## EXERCISE DESCRIPTION
Show each line of the records below where the word "MACE" occurs.

## MATERIALS PROVIDED

━━━━━━━━━━

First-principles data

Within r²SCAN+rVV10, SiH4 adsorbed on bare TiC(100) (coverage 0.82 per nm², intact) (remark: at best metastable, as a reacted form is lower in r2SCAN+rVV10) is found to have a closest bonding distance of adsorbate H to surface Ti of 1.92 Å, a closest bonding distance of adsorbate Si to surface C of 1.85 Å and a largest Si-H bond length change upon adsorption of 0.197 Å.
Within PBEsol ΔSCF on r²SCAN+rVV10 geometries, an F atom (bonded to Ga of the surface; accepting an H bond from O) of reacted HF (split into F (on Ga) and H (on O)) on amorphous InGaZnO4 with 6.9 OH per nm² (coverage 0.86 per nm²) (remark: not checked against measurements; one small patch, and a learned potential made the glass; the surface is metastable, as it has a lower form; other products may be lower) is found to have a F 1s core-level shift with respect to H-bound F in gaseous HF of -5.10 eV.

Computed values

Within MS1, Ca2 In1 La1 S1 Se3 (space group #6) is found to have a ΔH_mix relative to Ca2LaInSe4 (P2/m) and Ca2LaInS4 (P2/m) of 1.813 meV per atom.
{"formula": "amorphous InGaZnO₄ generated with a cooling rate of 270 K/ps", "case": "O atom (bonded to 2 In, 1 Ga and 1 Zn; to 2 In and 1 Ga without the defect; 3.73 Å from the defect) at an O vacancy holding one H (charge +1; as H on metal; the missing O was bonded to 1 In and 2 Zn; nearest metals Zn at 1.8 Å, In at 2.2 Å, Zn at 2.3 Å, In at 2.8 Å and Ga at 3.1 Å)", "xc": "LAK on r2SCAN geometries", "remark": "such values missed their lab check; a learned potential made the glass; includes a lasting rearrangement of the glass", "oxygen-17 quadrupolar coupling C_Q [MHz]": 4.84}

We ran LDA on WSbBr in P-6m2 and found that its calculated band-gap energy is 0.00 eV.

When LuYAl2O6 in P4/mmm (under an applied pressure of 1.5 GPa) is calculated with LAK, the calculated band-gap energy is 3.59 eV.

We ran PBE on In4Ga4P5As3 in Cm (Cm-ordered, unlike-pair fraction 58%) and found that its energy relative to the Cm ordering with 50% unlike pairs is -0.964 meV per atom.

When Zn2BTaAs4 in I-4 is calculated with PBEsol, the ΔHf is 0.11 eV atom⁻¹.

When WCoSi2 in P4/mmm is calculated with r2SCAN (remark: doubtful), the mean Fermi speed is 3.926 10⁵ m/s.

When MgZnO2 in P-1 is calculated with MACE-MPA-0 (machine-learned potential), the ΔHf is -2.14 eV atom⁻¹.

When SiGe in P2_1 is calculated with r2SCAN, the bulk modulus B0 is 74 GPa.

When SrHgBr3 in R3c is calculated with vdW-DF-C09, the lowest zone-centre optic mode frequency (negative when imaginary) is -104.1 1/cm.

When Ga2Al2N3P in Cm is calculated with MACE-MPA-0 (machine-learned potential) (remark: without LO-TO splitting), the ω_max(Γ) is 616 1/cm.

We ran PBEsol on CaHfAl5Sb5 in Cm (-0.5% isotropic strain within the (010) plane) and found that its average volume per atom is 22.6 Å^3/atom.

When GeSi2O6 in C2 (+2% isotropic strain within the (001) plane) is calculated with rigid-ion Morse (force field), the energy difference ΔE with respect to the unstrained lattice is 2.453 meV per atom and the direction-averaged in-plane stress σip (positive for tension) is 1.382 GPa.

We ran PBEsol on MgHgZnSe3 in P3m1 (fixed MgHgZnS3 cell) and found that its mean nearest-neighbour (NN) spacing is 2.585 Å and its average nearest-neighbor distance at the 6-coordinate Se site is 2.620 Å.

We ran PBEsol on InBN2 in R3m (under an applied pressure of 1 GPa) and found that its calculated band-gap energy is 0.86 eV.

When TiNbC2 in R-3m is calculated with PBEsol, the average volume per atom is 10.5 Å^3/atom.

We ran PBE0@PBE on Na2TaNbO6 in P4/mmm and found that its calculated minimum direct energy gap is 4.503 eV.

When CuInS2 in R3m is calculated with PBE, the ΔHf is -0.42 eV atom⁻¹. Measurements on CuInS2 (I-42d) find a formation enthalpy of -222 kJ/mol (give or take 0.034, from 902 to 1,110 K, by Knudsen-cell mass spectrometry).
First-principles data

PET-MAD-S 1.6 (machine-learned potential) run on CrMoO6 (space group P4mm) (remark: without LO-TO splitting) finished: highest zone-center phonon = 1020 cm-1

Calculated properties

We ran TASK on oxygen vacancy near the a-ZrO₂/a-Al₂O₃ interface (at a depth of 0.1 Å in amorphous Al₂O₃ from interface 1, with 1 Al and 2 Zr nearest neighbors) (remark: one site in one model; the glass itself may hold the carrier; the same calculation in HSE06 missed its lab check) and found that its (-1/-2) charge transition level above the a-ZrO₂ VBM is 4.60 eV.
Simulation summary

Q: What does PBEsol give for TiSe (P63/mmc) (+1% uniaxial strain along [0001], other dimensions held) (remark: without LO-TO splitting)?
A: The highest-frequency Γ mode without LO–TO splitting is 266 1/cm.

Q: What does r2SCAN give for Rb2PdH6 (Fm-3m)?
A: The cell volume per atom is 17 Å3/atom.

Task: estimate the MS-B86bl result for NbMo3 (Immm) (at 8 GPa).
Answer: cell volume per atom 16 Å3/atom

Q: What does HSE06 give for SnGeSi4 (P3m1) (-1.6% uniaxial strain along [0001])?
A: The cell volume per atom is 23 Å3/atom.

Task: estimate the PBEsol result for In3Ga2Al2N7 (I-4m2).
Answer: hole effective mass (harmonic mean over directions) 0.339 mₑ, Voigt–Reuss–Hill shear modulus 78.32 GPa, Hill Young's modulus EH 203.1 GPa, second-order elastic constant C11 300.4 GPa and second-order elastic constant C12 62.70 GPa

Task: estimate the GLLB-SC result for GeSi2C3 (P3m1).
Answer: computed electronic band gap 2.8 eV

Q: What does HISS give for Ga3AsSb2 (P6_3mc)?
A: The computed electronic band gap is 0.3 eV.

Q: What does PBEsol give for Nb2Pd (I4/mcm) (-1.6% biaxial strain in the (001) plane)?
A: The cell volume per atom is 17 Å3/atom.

━━━━━━━━━━

## EXPECTED OUTPUT
When MgZnO2 in P-1 is calculated with MACE-MPA-0 (machine-learned potential), the ΔHf is -2.14 eV atom⁻¹.
When Ga2Al2N3P in Cm is calculated with MACE-MPA-0 (machine-learned potential) (remark: without LO-TO splitting), the ω_max(Γ) is 616 1/cm.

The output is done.